SqliteModernCpp / sqlite_modern_cpp

The C++14 wrapper around sqlite library
MIT License
903 stars 156 forks source link

unnecessary calls to sqlite3_{column,value}_bytes{,16} in getting text #200

Closed marciso closed 4 years ago

marciso commented 4 years ago

in functions inline void get_col_from_db(database_binder& db, int inx, std::string & s), inline void get_val_from_db(sqlite3_value *value, std::string & s) and corresponding std::u16string variants, there is a call to the function to get text length, before getting the text, but the result of this call is not used.

I have commented these calls (for performance reason), the code still works as expected.

zauguin commented 4 years ago

Please see the dev version, the code is changed there to respect the returned value. This is very useful for databases which might contain NULL bytes in string values. Also it enhances performance by not requiring a strlen while constructing the string.

marciso commented 4 years ago

Right, yes, I was initially a bit concerned about the NUL in the output but, AFICT, this can only happen when converting from blobs (you could argue this is API misuse: use std::vector instead for this case). By looking at the sqlite source code, you are right that in most of the cases there will be performance gain from calling sqlite3_value_bytes over strlen (although when conversion happens from a different type, this may invoke malloc...; also not sure for small strings.).

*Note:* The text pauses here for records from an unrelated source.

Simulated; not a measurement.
{"formula": "Cs2AuTaS4", "space_group": "Fddd", "property": "effective masses", "method": {"name": "r²SCAN+rVV10 without spin–orbit coupling or phonons, as the bare bands' conductivity masses, averaged over each edge's carriers at 300 K", "program": "The DFT code and BoltzTraP2 26.3.1", "known_error": "In our tests against HSE06 with spin–orbit coupling, r²SCAN's mean masses were 8% off for the electrons of 12 semiconductors and 13% off for the holes of nine, which were mostly too light."}, "notes": ["A carrier's mass is the harmonic mean over directions.", "The distance to the next band is the least at one k-point, among the states within 0.1 eV of the edge.", "Spin–orbit coupling on its heavy atoms can change the masses markedly.", "Coordinates of k are in the reciprocal axes of the conventional cell.", "The remaining notes are on the crystal's structure and ground state.", "The gap in r²SCAN+rVV10 is typically 20 to 30% too narrow, by our tests."], "values": {"electron_mass_mₑ": 1.4, "electron_masses_by_direction_mₑ": {"along a": 0.71, "along b": 2.0, "along c": 3.8}, "electron_density_of_states_mass_mₑ": 2.2, "effective_density_of_conduction_states_at_300_K_per_cm3": 8.1e+19, "conduction_bottom_at": "near k = (0, 0.83, 0)", "distance_to_the_next_conduction_band_eV": 0.0, "hole_mass_mₑ": 2.1, "hole_masses_by_direction_mₑ": {"along a": 0.96, "along b": 3.0, "along c": 35}, "hole_density_of_states_mass_mₑ": 4.9, "effective_density_of_valence_states_at_300_K_per_cm3": 2.7e+20, "valence_top_at": "near k = (0.52, 0, 0.05)", "distance_to_the_next_valence_band_eV": 0.0}, "structure": {"origin_choice": 2, "cell": {"a": 5.834, "b": 14.07, "c": 24.403}, "sites": [["Cs", "16g", 0.125, 0.125, 0.4448], ["Au", "8a", 0.125, 0.125, 0.125], ["Ta", "8b", 0.125, 0.125, 0.625], ["S", "32h", 0.0942, 0.2785, 0.9299]], "relaxed_in": "r²SCAN+rVV10", "starting_structure": "a calculated one, made by putting other elements into a structure from the Materials Project or the Crystallography Open Database and relaxing it with the learned potential PET-OMat"}, "ground_state": {"method": "r²SCAN+rVV10", "program": "dft", "energy_above_hull_meV_per_atom": 19, "magnetic_order": "none"}, "run_times": {"this_property": ["r²SCAN+rVV10 single point with band energies, 5 runs (16 atoms, 20 k-points): from 14 s (bands at 37 k-points) to 43 s (bands at 320 k-points) on 16 vCPUs (Intel Xeon), summing to 2.5 min.", "r²SCAN+rVV10 single point with band energies (16 atoms, 20 k-points, bands at 2 k-points): 18 s on 4 vCPUs (Intel Xeon).", "BoltzTraP2, band interpolation and Boltzmann transport (16 atoms, 9 bands, 409 irreducible k-points): 5 s on 4 vCPUs (Intel Xeon).", "Together these used 42 vCPU-minutes."]}}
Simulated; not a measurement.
{"formula": "YMn4S8", "space_group": "R-3m", "property": "plasma frequency and Fermi velocity", "method": {"name": "r²SCAN", "program": "The DFT code and BoltzTraP2 26.3.1", "known_error": "In our tests on 28 metals, its plasma frequencies missed the measured ones by 13% in the median and were mostly too high, most of all in the magnets Fe and FeSn, at 1.7 and 2.6 times the measured."}, "notes": ["BoltzTraP2 interpolated the bands from 94 irreducible k-points. The sums over the Fermi surface are at 300 K, without spin–orbit coupling. The plasma frequency is Drude's, unscreened. All electrons are taken to have one mean free path λ, which isn't calculated. Correlations that make electrons heavier are left out.", "These are the figures of the magnetic order that is given, and can change much with that order.", "The remaining notes are on the crystal's structure and ground state.", "Without a U, r²SCAN can turn an insulating sulfide or selenide with moments into a metal, as r²SCAN did GaV₄S₈ in our tests, though most such metals had no gap in HSE06 either.", "r²SCAN can give a metal moments that are too large, or that the real one lacks, and can choose the wrong order."], "caution": "The crystal's structure or ground state is in some doubt; see the notes after the results.", "structure": {"cell": {"a": 7.036, "c": 19.077}, "sites": [["Y", "3a", 0, 0, 0], ["Mn", "3b", 0, 0, 0.5], ["Mn", "9d", 0.5, 0, 0.5], ["S", "6c", 0, 0, 0.234], ["S", "18h", 0.1623, 0.8377, 0.0964]], "relaxed_in": "r²SCAN", "starting_structure": "a calculated one from the Alexandria database"}, "values": {"plasma_frequency_eV": 1.96, "rms_fermi_velocity_1e5_m_per_s": 2.53, "resistivity_times_mean_free_path_1e-16_ohm_m2": 34.7, "lowest_plasma_frequency_eV": 1.49, "highest_plasma_frequency_eV": 2.16, "resistivity_times_mean_free_path_along_best_axis_1e-16_ohm_m2": 29.8, "resistivity_times_mean_free_path_along_worst_axis_1e-16_ohm_m2": 51.5, "spin_polarisation_of_current_percent": 90}, "ground_state": {"method": "r²SCAN", "program": "dft", "energy_above_hull_meV_per_atom": 66, "magnetic_order": "ferrimagnetic", "kind_of_order_is_decided_in_this_method": false}, "notes_on_the_results": {"notes": ["The plasma frequency is 2.16 eV in the ab plane and 1.49 along c, with a root mean square of 1.96.", "The resistivity times λ is 29.8 × 10⁻¹⁶ Ω m² in the ab plane and 51.5 along c, with a harmonic mean of 34.7.", "The mean plasma frequency is 1.91 eV for the majority spin and 0.44 eV for the minority spin, which add in squares. In these sums the two spins have 0.46 and 0.03 states per eV and atom, with root-mean-square velocities of 2.53 and 2.46 × 10⁵ m/s. With one relaxation time, the current's spin polarisation is 90%, in favour of the majority spin.", "The remaining notes are on the crystal's structure and ground state.", "The magnetic order is undecided, since the lowest states are too close to rank with confidence.", "The Mn ions lie on a symmetry axis and, by a rough count from the net moment, may have their d level partly filled, and no run started from a Jahn–Teller distortion that alternates from ion to ion. So r²SCAN could have missed a gap that needs such a distortion, or an order of the orbitals or charges."]}, "run_times": {"this_property": ["r²SCAN single point with band energies, 3 runs (13 atoms, 7×7×7 k-mesh, spin-polarised): from 13 s (bands at 40 k-points) to 27 s (bands at 320 k-points) on 16 vCPUs (AMD EPYC), summing to 61 s.", "BoltzTraP2, band interpolation and Boltzmann transport, 2 runs (13 atoms, 10 bands): 3 s (40 irreducible k-points) and 3 s (94 irreducible k-points) on 4 vCPUs (AMD EPYC).", "Together these used 17 vCPU-minutes."]}}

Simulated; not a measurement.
{"formula": "CsKRhF6", "space_group": "P312", "property": "magnetic ground state among collinear orders", "method": {"name": "r²SCAN", "program": "dft", "known_error": "On insulators without a U in our tests, it told rightly whether a magnet has a net moment or is an antiferromagnet in 124 of 135, missed measured ordered moments by 0.4 μB on average, and gave an order to 9 of 22 that really have none. Its competing phases and elements may have used any of our builds. Put on one zero, their energies agreed within 0.13 meV per atom in nine of ten, but about one magnetic run in fifty ended in another state."}, "notes": ["The moments are spins alone, and a site's is that within a sphere whose radius is about 0.4 of its atom's shortest bond. That holds only a third to three quarters of a 4d or 5d ion's spin."], "caution": "Some of these results are doubtful; see the notes after them.", "structure": {"cell": {"a": 6.256, "c": 5.872}, "sites": [["Cs", "1a", 0, 0, 0], ["K", "1d", "1/3", "2/3", 0.5], ["Rh", "1f", "2/3", "1/3", 0.5], ["F", "6l", 0.4157, 0.081, 0.6878]], "relaxed_in": "r²SCAN", "starting_structure": "a calculated one from the Alexandria database"}, "values": {"magnetic_order": "ferromagnetic", "kind_of_order_is_decided_in_this_method": false, "net_moment_μB_per_formula_unit": 1.0, "magnetisation_T": 0.059, "site_moments_μB": {"Rh": 0.59, "F": 0.04}, "list_of_orders": [{"order": "spins opposed in all of the Rh–Rh pairs at 5.87 Å and 2/3 at 6.26 Å", "energy_meV_per_magnetic_atom": -0.2}, {"order": "spins opposed in all of the Rh–Rh pairs at 5.87 Å and none at 6.26 Å", "energy_meV_per_magnetic_atom": -0.2}, {"order": "spins opposed in none of the Rh–Rh pairs at 5.87 Å and 2/3 at 6.26 Å", "energy_meV_per_magnetic_atom": -0.1}, {"order": "parallel spins", "energy_meV_per_magnetic_atom": 0}]}, "ground_state": {"method": "r²SCAN", "program": "dft", "energy_above_hull_meV_per_atom": 54}, "notes_on_the_results": {"notes": ["By their coarse meshes of k-points, the list's energies can be several meV off.", "The lowest orders that were compared lie within 1 meV per magnetic atom of each other, so in this method the crystal would order only below about 10 K, if at all, unless other pairs of spins couple more strongly.", "The magnetic order is undecided, since the lowest states are too close to rank with confidence. One of them has opposed spins and no net moment, and the values are for another.", "No state is clearly lower than this one, of those found from five collinear starts. The list's distances and energies, per Rh, are from rougher runs with fewer k-points, on the structure relaxed from parallel spins. With the full k-points, and relaxed only where that promised a gain, the best other state lies 0.2 meV per Rh lower. That is so slight that parallel spins are shown by convention. The gap depends on the order: in r²SCAN and on the same k-points, another state, with opposed spins and no net moment, has a gap that is 0.07 eV wider. The list leaves out the state without moments, which lies at +327.", "Without a U, the gap in r²SCAN of a compound with moments on an open d shell can be several times too narrow.", "The ground state leaves out spin–orbit coupling, which is strong on Rh, and can change or remove the moments, and with them the order and any gap."]}}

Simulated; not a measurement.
{"formula": "Rb2Tl2PoO6", "space_group": "C2/m", "property": "band gap", "method": {"name": "HSE06, without phonons or spin–orbit coupling, but for the values that name the coupling", "program": "dft", "known_error": "In our tests on 150 semiconductors to which it gave 1 to 4 eV, HSE06 missed the measured gap by 0.3 eV on average, and was up to about 1 eV too narrow in ionic ones."}, "notes": ["HSE06's band edges were sought on its k-mesh, at points where the ground state's bands lie at or near their edges, and where its own levels pointed to a narrower gap. So a place that symmetry doesn't fix is usually taken from those bands, and is only rough.", "The change that spin–orbit coupling makes to the gap is from HSE06 made self-consistent with it.", "Coordinates of k are in the reciprocal axes of the conventional cell.", "The remaining notes are on the crystal's structure and ground state.", "Nearly all the compounds of Po from which the hull is built are copies of like elements' compounds, so a missing competing phase is likelier than usual."], "structure": {"cell": {"a": 6.021, "b": 10.343, "c": 6.915, "beta": 107.89}, "sites": [["Rb", "4g", 0, 0.1708, 0], ["Tl", "4h", 0, 0.3349, 0.5], ["Po", "2c", 0, 0, 0.5], ["O", "4i", 0.2655, 0, 0.3277], ["O", "8j", 0.2196, 0.1663, 0.6739]], "relaxed_in": "r²SCAN", "starting_structure": "a guess, made by putting other elements into another crystal's structure, with its cell estimated from like compounds, by learned potentials and a fit to DFT's volumes"}, "values": {"band_gap_eV": 2.61, "gap_type": "indirect", "valence_top_at": "near k = (0.64, 0, −0.2)", "conduction_bottom_at": "Γ", "least_direct_gap_eV": 3.0, "least_direct_gap_at": "near k = (0, 0.5, 0)", "band_gap_with_spin_orbit_eV": 2.59, "least_direct_gap_with_spin_orbit_eV": 2.95}, "ground_state": {"method": "r²SCAN", "program": "dft", "energy_above_hull_meV_per_atom": 36, "band_gap_eV": 1.91, "band_gap_with_spin_orbit_eV": 1.9, "magnetic_order": "none"}, "run_times": {"this_property": ["HSE06 single point with band energies, 3 runs (11 atoms): from 13 s (3×3×3 k-mesh, bands at 2 k-points) to 34 s (48 k-points, bands at 1 k-point) on 16 vCPUs (Intel Xeon), summing to 74 s.", "HSE06+SOC single point with band energies (11 atoms, 3×3×3 k-mesh, bands at 2 k-points): 1.7 min on 16 vCPUs (AMD EPYC).", "Together these used 47 vCPU-minutes."]}}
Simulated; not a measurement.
{"formula": "AlV2O4", "space_group": "I4_1/amd", "property": "thermal expansion", "method": {"name": "harmonic phonons by finite displacements in r²SCAN+U", "program": "Our DFT code for the forces and phonopy 4.13 for the interpolation, with our own scripts for the force constants and sums", "known_error": "In our tests of r²SCAN, 11 of 136 crystals with a measured structure had an imaginary mode, and in 7 crystals whose lowest mode was at 20i to 73i cm⁻¹, VASP's lay within 9 cm⁻¹ of it."}, "notes": ["The electrons are smeared by 0.15 eV, which weakens any anomaly that comes from the Fermi surface.", "r²SCAN can invent an imaginary mode in a magnetic metal: in our test it gave a stable ferromagnet (hcp Co) a large one, in two programs.", "The k-points can move a metal's low modes far: in our tests a denser mesh raised one by half in one metal, and made a large imaginary one real in another.", "Wavevectors q are in the reciprocal axes of the conventional cell.", "The remaining notes are on the crystal's structure and ground state.", "r²SCAN+U can choose the wrong magnetic order, or give one to a crystal that really has none."], "caution": "Some of these results are doubtful; see the notes after them.", "structure": {"origin_choice": 2, "cell": {"a": 5.807, "c": 8.381}, "sites": [["Al", "4a", 0, 0.75, 0.125], ["V", "8d", 0, 0, 0.5], ["O", "16h", 0, -0.0014, 0.2494]], "relaxed_in": "r²SCAN+U (U = 1 eV on V)", "starting_structure": "a calculated one from the Materials Project"}, "values": {"mean_linear_expansion_at_300_K_1e-6_per_K": null}, "ground_state": {"method": "r²SCAN+U", "program": "our DFT code", "energy_above_hull_meV_per_atom": 0, "magnetic_order": "antiferromagnetic"}, "notes_on_the_results": {"notes": ["No expansion was calculated, since the quasi-harmonic approximation needs every phonon to be real.", "The imaginary modes weren't calculated again with more k-points, although too few can make one where the bands are steep.", "There are imaginary modes at 3 of the 4 wavevectors that were calculated. The lowest calculated mode is 275i cm⁻¹ at q = (1/2, 0, 1/2). It has 71% of its kinetic energy on V and 22% on O, and moves the atoms mostly perpendicular to c. V moves furthest. So the crystal, as calculated, would distort at 0 K.", "Its d or f orbitals are ordered, and how its modes split depends on which of their states the search found.", "The remaining notes are on the crystal's structure and ground state.", "The crystal comes out as a metal with its U, which suits insulators: a U favours moments, and an order of charges or orbitals that would open a gap can be missed."]}, "run_times": {"this_property": ["Our DFT code, r²SCAN+U single point, 35 runs (spin-polarised): from 14 s (14 atoms, 8×8×8 k-mesh) to 2.4 min (28 atoms, 256 k-points) on 16 vCPUs, summing to 51 min.", "phonopy, phonon spectrum and thermal properties from given force constants (14 atoms): 2 s on 4 vCPUs (Intel Xeon).", "phonopy, phonon density of states from given force constants (14 atoms): 2 s on 4 vCPUs (Intel Xeon).", "Together these used 14 vCPU-hours."]}}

Briefly looked at the dev implementation for these methods. Spotted small problem with the sequence points: I think you want to explicitly call sqlite3_value_text before sqlite3_value_bytes, e.g.

auto * aux = sqlite3_value_text(...);
return std::string(aux, sqlite3_value_bytes(...));

As per documentation to sqlite, conversion to text may happen on the call to sqlite3_value_text, then following sqlite3_value_bytes will take the length of the converted value. Otherwise, you might end up measuring the length of a different beast...

zauguin commented 4 years ago

Right, yes, I was initially a bit concerned about the NUL in the output but, AFICT, this can only happen when converting from blobs (you could argue this is API misuse: use std::vector instead for this case).

This can happen with strings, but for such strings expressions might behave in odd ways:

If a non-negative fourth parameter is provided to sqlite3_bind_text() or sqlite3_bind_text16() or sqlite3_bind_text64() then that parameter must be the byte offset where the NUL terminator would occur assuming the string were NUL terminated. If any NUL characters occur at byte offsets less than the value of the fourth parameter then the resulting string value will contain embedded NULs. The result of expressions involving strings with embedded NULs is undefined.

By looking at the sqlite source code, you are right that in most of the cases there will be performance gain from calling sqlite3_value_bytes over strlen (although when conversion happens from a different type, this may invoke malloc...; also not sure for small strings.).

Briefly looked at the dev implementation for these methods. Spotted small problem with the sequence points: I think you want to explicitly call sqlite3_value_text before sqlite3_value_bytes, e.g.

auto * aux = sqlite3_value_text(...);
return std::string(aux, sqlite3_value_bytes(...));

As per documentation to sqlite, conversion to text may happen on the call to sqlite3_value_text, then following sqlite3_value_bytes will take the length of the converted value. Otherwise, you might end up measuring the length of a different beast...

Good catch, please create a PR.

aminroosta commented 4 years ago

Merged the relevant PR. (https://github.com/SqliteModernCpp/sqlite_modern_cpp/pull/201)

Thank you all, please reopen if any issue.